Kit Clayton & Sutekh: I Left My Heart In San Francisco, Volume One
Adjunct

Sutekh: Elephant and Obelisk
Orac

Having issued material on labels like Cytrax, Context, Force Inc, and ~scape, partners-in-crime Joshua Kit Clayton and Sutekh (Seth Horvitz) show'em how it's done on this fine 12-inch vinyl EP for the always-solid Adjunct imprint. Clayton's opener “Loroco” works a lumbering ditch-digging pulse and grimy synth sputter into a Molotov tribal-funk cocktail, after which Jorge Savoretti and Luca Mari wrestle their remix to the ground before letting it off its leash to terrorize citizenry with a snippety house swing. Some manner of disorientation sets in halfway through, as hand-claps point in multiple directions while the beats struggle to regain their bearings, but the tune soon rights itself and heads off determinedly towards its destination. On the flip side, Mr. Horvitz grandly steps out with the swizzling Latin-funk and mechano electro-quirk of “Make It With the Bow,” followed by Dilo who soaks the tune in a creamy funk-house synth bath that's got club classic written all over it.

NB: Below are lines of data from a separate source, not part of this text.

CsAgF3 (C2/m, No. 12) by HSE06 (remark: doubtful: the cells may be in different spin or electronic states, so their differences needn't come from the stated change) → density of states within about 0.4 eV of the Fermi level 0.158 states/eV per atom
Ti2Ni (Fd-3m) by rVV10 → density of states within about 0.4 eV of the Fermi level 1.478 states/eV per atom
Ni2AgCuIn8 (P422, No. 89), Fe_Ni defect (site 2 of 2), substitution level 1/4 by r²SCAN+rVV10 → density of states within about 0.4 eV of the Fermi level 0.419 states/eV per atom, spin polarisation near the Fermi level -7.44 %, net spin moment of the cell 3.147 μB, largest spin moment on one atom 2.832 μB
Cu8In3Sn (Cm, No. 8), neutral N_i defect, 36 atoms/cell by BEEF-vdW → density of states within about 0.4 eV of the Fermi level 0.264 states/eV per atom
Br4 K1 O1 Os1, Ba_K in a sheet, site fraction 1/4
functional: DFT (PBEsol)
remark: doubtful
workfunction: 6.19 eV

β-dimagnesium silicide
functional: DFT (PBEsol)
B_0: 57 GPa
expt.: bulk modulus 55 GPa

As3 P1 Sc2 Ti6 (No. 38)
functional: DFT (PBEsol)
formation enthalpy: -1.02 eV atom⁻¹

Cd1 Ge1 In1 Se4 Tl1 (No. 23)
functional: HSE06 hybrid DFT
formation enthalpy: -0.46 eV atom⁻¹

Ti8C3N4 (C2/m), neutral Ti vacancy (next to 3 C and 2 N), 30-atom cell, from the pure elements
functional: DFT (PBEsol)
energy of formation: 5.73 eV

Au4 Ta1 (No. 139)
functional: PET-MAD-S 1.6 (machine-learned potential)
B_0: 134 GPa

Ag1 Au1 K2 O4 (No. 38), Vac_Au^{0}, 32 atoms per supercell, pure elements as reference
functional: HSE06 hybrid DFT
energy of formation: 4.53 eV

Ca2 O8 Ru3 (No. 1), N_O (site 7 of 8), site fraction 1/16
functional: r2SCAN meta-GGA
energy of substitution: 2.76 eV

Computed values

r2SCAN+rVV10 predicts that SnLa₂Te (C2/c) (remark: metallic, and in good metals electrons carry most of the heat) has a B/G of 1.81, a longitudinal elastic wave velocity (vl) of 3.81 km s⁻¹, a shear wave velocity of 2.15 km s⁻¹, a mean acoustic wave velocity of 2.39 km s⁻¹, a Debye temperature of 218 K and a minimum lattice thermal conductivity of 0.42 W/mK. DFT-r2SCAN predicts that Zn₂PtCa (Cmcm) (remark: metallic, and in good metals electrons carry most of the heat) has a B/G of 2.55, a longitudinal elastic wave velocity (vl) of 3.31 km s⁻¹, a shear wave velocity of 1.68 km s⁻¹, a mean acoustic wave velocity of 1.88 km s⁻¹, a Debye temperature of 210 K and a minimum lattice thermal conductivity of 0.52 W/mK.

Horvitz also steps out with a solo EP for Orac that goes by the rather inexplicable title Elephant and Obelisk. His Sutekh material is often high-strung and “Unstern” matches the template with a jittery groove that seems to get ever more squirrelly with each passing moment. Move aside when gobbling synth bombs balloon and explode, strafing the crime scene with acid fire. Like Stockhausen infiltrating IRCAM, “Unstern” then gets a brief, sputtering reprise as an electronics-only space walk. On the B side, Horvitz gets his acid-funk freak on with the bass-burbling strutter “Zuur” before broken beats take “Ubu Rex” for a stutter-funk spin that, with a slight arm-wrestle or two, could become dubstep. Though the release is a mere sixteen minutes in duration, there's still enough here to showcase Horvitz's inimitable talent for tech-house invention.